By Azera Rahman, IANS,
Guwahati : Even as people were greeting one another and praying for a more peaceful 2009, a string of three bomb blasts tore through Guwahati on New Year's day, killing six people and leaving more than 50 injured. The next day, a stoic population, benumbed by the endless explosions rocking their lives, went about their daily chores.
"How much can you discuss the bomb blasts, the explosions? How much can you be scared? After a certain point you just become numb, and sadly that is what is happening to us here," Rashid Ahmed, who works in a telecom company, told IANS.
Sitting with his friends and enjoying a cup of coffee at Brown Bean Café, a popular hangout joint, Ahmed echoed the sentiments of hundreds of others in the city.
"There is heavier army patrolling on the streets now, but unlike the stepped up security in the markets like in Delhi where there are metal detector door frames or CCTV cameras, there is nothing like that here. Even then people are going about their business... living through the blasts has almost become like a way of life," he added.

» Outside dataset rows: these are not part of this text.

{"compound": "polar Pca2₁ HfO2 containing Sr on 3.12% of cation sites together with compensating O-site vacancies on 1.56% of O sites", "system": "(001) film, ε_xx = ε_yy = -1%, single SQS cell (Hf31SrO63)", "method": "r2SCAN+rVV10", "mean Bader net atomic charge on strontium [e]": 1.58, "mean Bader net atomic charge on hafnium [e]": 2.72, "mean Bader net atomic charge on oxygen [e]": -1.36}
{"compound": "polar Pca2₁ ZrO2 containing Sr on 3.12% of cation sites together with compensating O-site vacancies on 1.56% of O sites", "system": "film constrained in plane to the (111) net of the polar phase, biaxially strained by 0%, own lowest-energy orientation, alloy modeled by one Zr31SrO63 SQS", "method": "r2SCAN+rVV10", "mean Bader net atomic charge on strontium [e]": 1.59, "mean Bader net atomic charge on zirconium [e]": 2.69, "mean Bader net atomic charge on oxygen [e]": -1.35}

Simulation summary

compound, space group, case, method, transition level above valence band (+1/-1) [eV], transition level below conduction band (+1/-1) [eV]
orthorhombic BiSbSe3, Pnma, Te on Sb's site, r2SCAN+rVV10 with HSE06 band edges, 1.07, 0.27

[LDA] cubic ordered GaP0.875As0.125 [F-43m]: calculated widest DOS gap near the Fermi level E_F = 1.195 eV, calculated occupied-unoccupied gap = 1.195 eV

Computed values

Task: estimate the HSE06 result for Sn4GeTe5 [R-3m].
Answer: computed minimum vertical band gap 0.243 eV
First-principles data

Formula, Symmetry, Case, Method, Remark, Result, lab value
Na3RuO4, C2/m, -, DFT (r2SCAN), -, spin polarisation of the current along its most favourable direction 0.0 %; largest altermagnetic band splitting 0.00 eV; avg. altermagnetic splitting ΔE_avg 0.000 eV, -
Cs2NaMnCl6, P42/mnm, -, DFT (PBE), -, magnetic moment 0.40 μ_B/atom, -
Rb8(O2)Br6, I4/mmm, start: HSE06, G₀W₀@HSE06, -, "min. Eg^dir (G0W0, HSE06 start) 4.73 eV; excess of the smallest direct quasiparticle bandgap over the fundamental one in one-shot GW from HSE06 0.03 eV", -
Y4Th3O12, P-1, -, DFT (r2SCAN), -, magnetic moment 0.00 μ_B/atom, -
vacancy-ordered double perovskite Cs2TiBr6, -, -, r2SCAN+rVV10, -, volume 33.3 Å3/atom, -
Ra3BaCo4O12, Imm2, -, r2SCAN+U, the magnetic order is undecided, maximum magnetic moment on an individual atom 0.98 μ_B; μ_0M_s 0.00 T; min(E_non-FM) − EFM 0.0 meV per magnetic atom, -
NaB3O5, C2/c, -, r2SCAN+rVV10, -, volume 9.5 Å3/atom, NaB3O5 (P21/c): volume 11.12 Å³/atom (diffraction)
KGeCl3, P21/m, "gap: G0W0, wavelength: 589, thickness: 500", DFT (r2SCAN), -, computed EP at the smallest direct gap 1.09 eV, -
Cs2Zn3N2S, R-3m, -, DFT (r2SCAN), -, ΔEf -0.31 eV/atom, -
Li4AgI5, Cc, -, DFT (PBE), -, mass density 3.76 g/cc; formation energy with respect to competing phases 1 meV/atom; cohesive energy 2.60 eV/atom, -
CuNiFe4O8, C2/m, -, r2SCAN+U, -, volume 10.5 Å3/atom, -
Ba3FeO4, R-3c, -, r2SCAN+U, -, maximum magnetic moment on an individual atom 3.17 μ_B; μ_0M_s 0.00 T; min(E_non-FM) − EFM -1 meV per magnetic atom, -
KMo2Br7, Fmm2, -, hybrid DFT (HSE06), -, ΔEf -1.00 eV/atom, -
Ni6CoO7, R3m, -, r2SCAN+U, -, mass density 6.54 g/cc; formation energy with respect to competing phases 54 meV/atom, -
TiCu2, Cmcm, element: H, DFT (r2SCAN), -, avg. E_bind of interstitial H 0.19 eV/atom; relative volume change on filling with hydrogen 4.7 %; moles of H atoms taken up per mole of host formula units 1; energy above the convex hull of competing phases when fully loaded with hydrogen 116 meV/atom; volume expansion per absorbed hydrogen atom 1.9 Å^3, -
NaCoSnO4, P-6, -, DFT (r2SCAN), -, computed direct gap Eg^dir 1.85 eV, -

Ashima Baruah, a school teacher, put it poignantly: "Everytime there is a blast, my heart skips a beat. I pray that none of my family members or friends were at the blast site, I pray that I don't have to strike out any of my students' names the next day in the attendance roster."
"It's a dreaded feeling... but if you keep brooding over it, you will be a dead person walking. These blasts have become so much a part of our lives - we are learning to pick up the pieces of our lives and go on the very next moment," Baruah said.

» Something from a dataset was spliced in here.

DFT results

- CrLiSi$_{2}$O$_{6}$ pyroxene (space group P2$_{1}$/c, No. 14): r2SCAN+U computed minimum direct energy gap 3.71 eV
- La4Bi2SbN2 (space group C2/m): r2SCAN+rVV10 main component V$_{zz}$ of the EFG tensor at Bi -53.1 ×10²¹ V/m², (V$_{xx}$ − V$_{yy}$)/V$_{zz}$ at the Bi site 0.49, Bi quadrupolar coupling constant C$_{Q}$ (absolute value) 542 MHz, highest Bi NQR frequency 88.5 MHz, main component V$_{zz}$ of the EFG tensor at Sb 56.8 ×10²¹ V/m², (V$_{xx}$ − V$_{yy}$)/V$_{zz}$ at the Sb site 0.07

SevenNet-0 (machine-learned potential) predicts that Ni₂TiNa₂S₄ (C2/m) has a formation enthalpy of -0.95 eV/atom. HSE06 hybrid DFT predicts that Cu replacing Al (CuAl) (site 1 of 2) in D022 titanium trialuminide (1-in-27 replacement) has a substitution energy of 1.22 eV. r2SCAN meta-GGA gives Pb replacing Al (PbAl) in AlBa₂ (I4/mmm) (1-in-9 replacement) a density of states N(E) averaged over approximately E_F ± 0.4 eV of 0.830 states/eV per atom. r2SCAN meta-GGA gives CdGa6N2P5 (C2) (middle pair) (remark: doubtful: the reference from which the result counts may be unsound) a pair interaction energy (negative = attractive) of -0.181 eV. r2SCAN meta-GGA predicts that spinel VMg₂O₄ has an atomic volume of 10.3 Å³ per atom. RPA@r2SCAN gives MnNa₂H₆ (Fm-3m) (remark: doubtful: it includes the strain energy of another functional's geometry) a formation enthalpy of -0.09 eV/atom. HSE06 hybrid DFT predicts that HgZn2Se2Te (P3m1) has a formation enthalpy of -0.60 eV/atom. DSH gives Bi replacing As (BiAs) in SnBe₂SiAs₄ (I-4) (25% Bi-doped) a calculated widest band gap in the vicinity of the Fermi level of 0.750 eV and a calculated electronic gap between occupied and empty levels of 0.750 eV.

For many it's a matter of their daily bread for which they have to resume their lives almost mechanically, even after such turbulences.
Anup Das, who owns a small cloth shop in the busy Panbazar area of the city, said: "A blast occurs here so often that if I have to pull down my shutters after each of them, I would be out of business. What am I going to feed my family then?"

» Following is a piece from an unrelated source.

Computed values

Co (Fm-3m, No. 225) / GGA-PBE / net magnetic moment μ: 1.66 μB per atom [experiment: saturation moment per atom = 1.7 μB (fcc, approximate value)]
galena (PbS) (Fm-3m, No. 225), (001) slab, d_slab = 12.0 Å / r²SCAN / calculated band gap Eg: 1.79 eV [experiment: bulk PbS (Fm-3m): band gap = 0.4 eV (298 K)]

DFT results

Al(C₂H₅)₃Br adsorbed on Al-terminated γ-TiAl(110) was studied in rev-vdW-DF2, where its shortest bond from adsorbate Br to surface Al equals 2.53 Å, its shortest bond from adsorbate C to surface Al equals 2.53 Å, its Al-Br bond length within the adsorbate equals 2.57 Å, its longest Al-C bond length within the adsorbate equals 2.03 Å and its longest C-C bond length within the adsorbate equals 1.54 Å.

Agreed Rahul Singha, manager at a restaurant. Citing the Oct 30 serial bomb blasts in the city in which 81 people were killed and more than 300 injured, Singha said: "After the serial blasts last year, it was utter mayhem. There was a curfew declared the next day, then a total shutdown. Business suffered a loss of 50 percent.
"No matter how insensitive we may seem, we just can't afford that every time. We have ourselves and our children to feed and no matter how much we may want to, we can't sit at home and mourn. We have to pull up our shutters and get back to work the next day," Singha told IANS.